POSIX signal handling: inputs needed

M

monk

Hi all,

Is it safe/sane/common practice to have a program react to every
single POSIX signal there is out there available in the OS?

Some friends have suggested to just stick to the basic ones such as
TSTP and INT. Meaning, tell the program to do something (like an
email alert) if it receives a control-Z or control-C only. But what
about the others?

My fear is that my chronic paranoia might get in the way, thus making
my programs unstable.
At the same time, I don't want to miss any unseen events that may
affect my programs reliability.

Positively, _*any*_ thoughts are welcome.

for example, to see what I mean if confusing above. I don't know if it
matters but I'm using Linux 2.6.x and AIX 5.3 with perl 5.8.2. Thanks
in advance. :

#!/usr/bin/perl
use strict;
use warnings;

#all this does is print "hello world" every 1 second --given a true
condition.
#if *any* signal is received, the status changes to false exiting the
program gracefully.

#my vars
my $signal;
my $status = 1;
my $pid;
my @all_signals;
my $file_handler;


#sub routine handling the signal received
sub signal_handler {
$signal = shift;
$status = 0;
$SIG{$signal} = \&signal_handler;

}

#get all signals available on AIX
#add them up to an array

sub get_all_my_signals {
foreach my $list (sort keys %SIG){
push (@all_signals, $list);
}

}

sub go {

#get all signals available on this OS
get_all_my_signals();


#if any signal is received, change status to zero
#thus exiting the loop.
foreach (@all_signals){
$SIG{$_} = \&signal_handler;
}

#Current process' PID is
$pid = $$;

#writing pid to a file
open ($file_handler, ">", "test.pid");
print $file_handler $pid;
close $file_handler;

while ($status == 1){
print "hello world\n";
sleep 1;
}
print "out of loop. Got signal \$SIG{$signal}\n";

#house keeping
unlink "test.pid" if (-e "test.pid");
exit(0);
}

###done defniing now let's call it
#call it now..
go();
 
P

Peter Makholm

monk said:
Some friends have suggested to just stick to the basic ones such as
TSTP and INT. Meaning, tell the program to do something (like an
email alert) if it receives a control-Z or control-C only. But what
about the others?

I would suggest to stick with the signals intended meanings. Do not
redefine SIGINT to mean anything but 'user tried to interrupt the
process'. Only exception is that you're allowed to use SIGHUP for
restarting af server and rereading the configuration.

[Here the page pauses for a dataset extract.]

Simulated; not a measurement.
{"material": "P6/mmm LaGa₂(0001) on P6₃/mmc V₂AlC(0001)", "family": "joints between two conductors", "design": {"substrate": "V2AlC", "film": "LaGa2", "fit": 1}, "method": "One abrupt interface between two stoichiometric slabs in vacuum, at 0 K, with the film strained to the substrate. Indices are on the axes of each space group's standard setting. Each crystal was relaxed beforehand in r²SCAN+rVV10 in VASP. The learned potential PET-MAD ranked its faces and endings, and with D3 chose the arrangement, and but for magnetic metals and some other magnets set the film's thinning and inner displacements and each slab's far face, which DFT holds as they are. r²SCAN+rVV10 in our DFT code (PAW, 480 eV, dipole correction) relaxed up to 6 Å on each side of the interface, and the same atoms of each slab alone, for up to three pairs of endings. The values are those of the pair with the highest work of separation less the cost of its two cuts, which is the potential's less what the bare slabs gain in DFT.", "check_against_measurements": {"summary": "The works were compared with published values for 30 pairs. The 6 pairs of solid elements, whose values rest on estimated surface energies, were 0.27 J/m² off (root mean square), but the 24 of a metal on a carbide, nitride or boride, mostly measured as liquid drops and then raised by 28% (the median by which the solid metals' calculated surface energies exceed their liquids' measured surface tensions), were 1.3 J/m² too high on average, and their differences hardly beat predicting none (1.15 against 1.26 J/m²). The work functions of 41 faces, nearly all of elements, were 0.31 eV off, and 0.11 eV too low on average. Works between other compounds, and the distance, are unchecked. About a fifth of the library was added after this comparison: most of its magnets, ordered alloys and semimetals, every crystal of over 24 atoms, and those with Pr, Nd or a noble gas.", "properties": {"work of separation": {"bar": "missed, with an error in a change of 1.18 J/m², against a bar of 0.45 and 1.44 for predicting no change", "least_change_taken_as_resolved": "1.45 J/m²"}, "contact potential": {"bar": "missed, with an error in a change of 0.41 eV, against a bar of 0.30 and 0.82 for predicting no change", "least_change_taken_as_resolved": "0.45 eV"}}}, "warnings": ["Nothing tests how far the two crystals would react in time, or whether this interface could be grown. Other faces, endings or oxygen contents can give very different values."], "substrate": {"formula": "V2AlC", "space_group": "P6_3/mmc", "lattice_lengths_A": [2.88, 2.88, 13.097], "face": "(0001)", "cells_in_the_ending": 1, "outer_planes_before_relaxing": "V, C at 1.1 Å, V at 2.3 Å", "on_the_relaxed_bare_face": "each element's outermost atom lies at a depth of 0.0 Å for V, 1.0 Å for C and 4.4 Å for Al", "bare_work_function_eV": 4.91}, "film": {"formula": "LaGa2", "space_group": "P6/mmm", "lattice_lengths_A": [4.283, 4.283, 4.457], "face": "(0001)", "cells_in_the_ending": 1, "outer_planes_before_relaxing": "Ga₂, La at 2.2 Å", "on_the_relaxed_bare_face": "each element's outermost atom lies at a depth of 0.0 Å for Ga and 1.9 Å for La", "note": "The lattice lengths are the unstrained crystal's, and the bare levels the strained film's.", "bare_work_function_eV": 4.3}, "fit": "4 cells of LaGa₂(0001) on 9 of V₂AlC(0001), with [2-1-10] along [11-20], in 64.6 Å² and 108 atoms; the film is strained by +0.9% and +0.9% in the plane and −0.9% along its normal", "values": {"work_of_separation_J_per_m2": 3.9, "shortest_distance_across_A": 2.47, "contact_potential_eV": -0.61}, "standard_errors": {}, "definitions": {"work_of_separation_J_per_m2": "The energy to part the interface into two relaxed slabs, with the film still strained.", "shortest_distance_across_A": "The shortest distance between an atom of the substrate and one of the film.", "contact_potential_eV": "The film's work function less the substrate's, on the bare faces that join."}, "search": ["the learned potential PET-MAD, with D3's dispersion, relaxed 32 placings of 4 pairs of endings, and has a work of separation of 4.07 J/m² for this one", "V₂AlC ends, before relaxing and in one cell of its face, in V, C at 1.1 Å, V at 2.3 Å", "LaGa₂ ends, before relaxing and in one cell of its face, in Ga₂, La at 2.2 Å"], "other_endings": ["in the same DFT with LaGa₂ ending in La, Ga₂ at 2.2 Å, which ranks 1.29 J/m² behind: contact potential −1.49 eV and work of separation 2.59 J/m², with a bare work function of 3.42 eV for LaGa₂ and La–V nearest across (its joined cell's furthest atom, of Ga, moved 0.15 Å)"], "bonding": "shortest distance across 2.47 Å (Ga–V, the film's atom first); contacts within 1.17 times their covalent radii and 0.7 Å of both atoms' shortest: Ga–V 37.1 per nm² at 2.47–3.07 Å", "structure": {"cell_A": [[8.639, 0.0, 0.0], [-4.32, 7.482, 0.0], [0.0, 0.0, 38.4]], "symbols": "Al V C V Al V C V Al V C V Al V C V Al V C V Al V C V Al V C V Al V C V Al V C V Al V C V Al V C V Al V C V Al V C V Al V C V Al V C V Al V C V Al V C V Al V C V La Ga Ga La Ga Ga La Ga Ga La Ga Ga La Ga Ga La Ga Ga La Ga Ga La Ga Ga La Ga Ga La Ga Ga La Ga Ga La Ga Ga", "substrate_atoms": 72, "positions_from_the_learned_potential_A": [[0.0, 1.67, 7.27], [1.44, 0.83, 9.48], [0.0, 0.0, 10.6], [0.0, 1.67, 11.73], [1.44, 0.83, 13.88], [0.0, 1.65, 16.03], [4.32, 7.48, 17.15], [1.41, 0.81, 18.29], [-1.44, 4.16, 7.27], [0.0, 3.33, 9.48], [-1.44, 2.5, 10.6], [-1.44, 4.16, 11.73], [0.0, 3.33, 13.88], [-1.49, 4.12, 16.0], [7.18, 2.49, 17.19], [0.0, 3.39, 18.14], [-2.88, 6.65, 7.27], [-1.44, 5.82, 9.48], [-2.88, 4.99, 10.6], [-2.88, 6.65, 11.73], [-1.44, 5.82, 13.88], [-2.89, 6.65, 16.03], [5.75, 4.97, 17.19], [-1.38, 5.78, 18.14], [2.88, 1.67, 7.27], [4.32, 0.83, 9.48], [2.88, 0.0, 10.6], [2.88, 1.67, 11.73], [4.32, 0.83, 13.88], [2.9, 1.67, 16.08], [2.88, 0.01, 17.19], [4.32, 0.84, 18.4], [1.44, 4.16, 7.27], [2.88, 3.33, 9.48], [1.44, 2.5, 10.6], [1.44, 4.16, 11.73], [2.88, 3.33, 13.88], [1.49, 4.12, 16.0], [1.46, 2.49, 17.19], [2.88, 3.32, 18.4], [0.0, 6.65, 7.27], [1.44, 5.82, 9.48], [0.0, 4.99, 10.6], [0.0, 6.65, 11.73], [1.44, 5.82, 13.88], [0.0, 6.71, 16.0], [0.0, 4.99, 16.98], [1.39, 5.78, 18.14], [5.76, 1.67, 7.27], [7.2, 0.83, 9.48], [5.76, 0.0, 10.6], [5.76, 1.67, 11.73], [7.2, 0.83, 13.88], [5.74, 1.67, 16.09], [5.76, 0.01, 17.19], [7.23, 0.81, 18.29], [4.32, 4.16, 7.27], [5.76, 3.33, 9.48], [4.32, 2.5, 10.6], [4.32, 4.16, 11.73], [5.76, 3.33, 13.88], [4.32, 4.13, 16.09], [4.32, 2.49, 17.28], [5.76, 3.32, 18.4], [2.88, 6.65, 7.27], [4.32, 5.82, 9.48], [2.88, 4.99, 10.6], [2.88, 6.65, 11.73], [4.32, 5.82, 13.88], [2.89, 6.65, 16.03], [2.89, 4.97, 17.19], [4.32, 5.85, 18.29], [2.15, 3.75, 31.13], [4.31, 2.5, 29.23], [2.15, 1.25, 29.25], [2.16, 3.75, 26.93], [4.31, 2.5, 24.81], [2.15, 1.25, 24.81], [2.08, 3.79, 22.54], [4.32, 2.5, 20.69], [2.27, 1.32, 20.61], [6.47, 3.75, 31.13], [-0.0, 2.5, 29.23], [6.47, 1.25, 29.25], [-2.16, 3.75, 26.93], [-0.01, 2.5, 24.81], [6.47, 1.25, 24.81], [-2.08, 3.79, 22.54], [0.0, 2.35, 20.39], [6.37, 1.32, 20.61], [4.31, 0.01, 31.13], [2.15, 6.24, 29.23], [-0.01, 4.99, 29.25], [4.32, 0.01, 26.93], [2.15, 6.24, 24.81], [-0.01, 5.0, 24.81], [-0.0, 7.4, 22.54], [2.29, 6.32, 20.39], [0.0, 4.99, 20.26], [8.63, 0.01, 31.13], [-2.16, 6.24, 29.23], [4.31, 4.99, 29.25], [0.0, 0.01, 26.93], [-2.17, 6.24, 24.81], [4.31, 5.0, 24.81], [-0.0, 0.01, 22.48], [-2.29, 6.32, 20.39], [4.32, 4.88, 20.62]], "relaxed_positions_A": [[0.0, 1.67, 7.27], [1.44, 0.83, 9.48], [0.0, 0.0, 10.6], [0.0, 1.67, 11.73], [1.44, 0.83, 13.88], [-0.0, 1.66, 16.04], [4.32, 7.48, 17.14], [1.4, 0.8, 18.29], [-1.44, 4.16, 7.27], [0.0, 3.33, 9.48], [-1.44, 2.5, 10.6], [-1.44, 4.16, 11.73], [0.0, 3.33, 13.88], [-1.49, 4.14, 16.0], [7.18, 2.49, 17.19], [0.0, 3.4, 18.14], [-2.88, 6.65, 7.27], [-1.44, 5.82, 9.48], [-2.88, 4.99, 10.6], [-2.88, 6.65, 11.73], [-1.44, 5.82, 13.88], [-2.89, 6.66, 16.03], [5.75, 4.98, 17.19], [-1.37, 5.78, 18.15], [2.88, 1.67, 7.27], [4.32, 0.83, 9.48], [2.88, 0.0, 10.6], [2.88, 1.67, 11.73], [4.32, 0.83, 13.88], [2.89, 1.67, 16.08], [2.88, 0.02, 17.19], [4.32, 0.82, 18.37], [1.44, 4.16, 7.27], [2.88, 3.33, 9.48], [1.44, 2.5, 10.6], [1.44, 4.16, 11.73], [2.88, 3.33, 13.88], [1.48, 4.14, 16.0], [1.45, 2.49, 17.19], [2.88, 3.33, 18.36], [0.0, 6.65, 7.27], [1.44, 5.82, 9.48], [0.0, 4.99, 10.6], [0.0, 6.65, 11.73], [1.44, 5.82, 13.88], [-0.0, 6.7, 16.0], [-0.0, 4.99, 16.97], [1.37, 5.78, 18.14], [5.76, 1.67, 7.27], [7.2, 0.83, 9.48], [5.76, 0.0, 10.6], [5.76, 1.67, 11.73], [7.2, 0.83, 13.88], [5.74, 1.68, 16.08], [5.75, 0.02, 17.19], [7.25, 0.8, 18.29], [4.32, 4.16, 7.27], [5.76, 3.33, 9.48], [4.32, 2.5, 10.6], [4.32, 4.16, 11.73], [5.76, 3.33, 13.88], [4.32, 4.14, 16.08], [4.32, 2.5, 17.26], [5.77, 3.33, 18.37], [2.88, 6.65, 7.27], [4.32, 5.82, 9.48], [2.88, 4.99, 10.6], [2.88, 6.65, 11.73], [4.32, 5.82, 13.88], [2.88, 6.66, 16.04], [2.89, 4.98, 17.19], [4.33, 5.87, 18.29], [2.15, 3.75, 31.12], [4.31, 2.5, 29.22], [2.15, 1.25, 29.24], [2.15, 3.75, 26.92], [4.3, 2.5, 24.8], [2.15, 1.25, 24.8], [2.06, 3.8, 22.51], [4.32, 2.5, 20.54], [2.27, 1.32, 20.6], [6.46, 3.75, 31.12], [-0.01, 2.5, 29.22], [6.47, 1.25, 29.24], [-2.17, 3.75, 26.92], [-0.01, 2.5, 24.8], [6.46, 1.25, 24.8], [-2.08, 3.8, 22.52], [-0.02, 2.32, 20.37], [6.36, 1.32, 20.6], [4.31, 0.01, 31.12], [2.15, 6.24, 29.22], [-0.01, 4.99, 29.24], [4.31, 0.01, 26.92], [2.15, 6.24, 24.8], [-0.01, 5.0, 24.8], [-0.02, 7.39, 22.52], [2.3, 6.34, 20.37], [-0.01, 4.99, 20.29], [8.62, 0.01, 31.12], [-2.17, 6.24, 29.22], [4.31, 4.99, 29.24], [-0.01, 0.01, 26.92], [-2.17, 6.24, 24.8], [4.3, 5.0, 24.8], [-0.01, 0.01, 22.47], [-2.32, 6.33, 20.37], [4.31, 4.86, 20.6]], "largest_force_eV_per_A": 0.03}, "run_times": ["structure search with the learned potential PET-MAD and D3 (108 atoms): 131 s on 16 vCPUs (AMD EPYC).", "r²SCAN+rVV10 relaxation of a slab in our DFT code, 3 runs (36 to 108 atoms): 158 to 453 s each on 16 vCPUs (AMD EPYC).", "r²SCAN+rVV10 single point of a slab in our DFT code, 3 runs (36 to 108 atoms): 120 to 1,040 s each on 16 vCPUs (AMD EPYC).", "r²SCAN+rVV10 relaxation of a slab in our DFT code, 2 runs (72 to 108 atoms): 32 to 163 s each on 16 vCPUs (AMD EPYC).", "r²SCAN+rVV10 single point of a slab in our DFT code, 2 runs (72 to 108 atoms): 74 to 125 s each on 16 vCPUs (AMD EPYC)."]}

If you need to use signals for some user defined actions you should
use SIGUSR1 and SIGUSR2.
My fear is that my chronic paranoia might get in the way, thus making
my programs unstable.
At the same time, I don't want to miss any unseen events that may
affect my programs reliability.

Catching all signals will lead to instabilities. Taking you example,
do you really mean to stop just because you're resizin you window to
see more hellos (SIGWINCH)? And if you using tcp communication, do you
really want to take some action if the other end sends a specially
crafted package (SIGURG) - this can lead to a DoS-attack.

//Makholm
 
M

monk

Thanks for your comments mate.
I would suggest to stick with the signals intended meanings.
Ok. I'll use HUP, INT, TSTP, and TERM -after reading your
warnings.
As you pointed out, "Catching all signals will lead to instabilities"
which is quite right.

Of all the signal posix, which ones in your opinion are the most
common ones? (besides that ones above and the ones you already
mentioned.)
 
X

xhoster

monk said:
Hi all,

Is it safe/sane/common practice to have a program react to every
single POSIX signal there is out there available in the OS?


Sounds strange to me. If you don't know what the signal is, why you are
getting it, or what to do with it, then why not just let the default
behavior prevail? I'm only going to override the default behavior
(presumably crafted by people who know far more about such system things
than I do) if I have specific knowledge about how my program should
interact with that part of their system.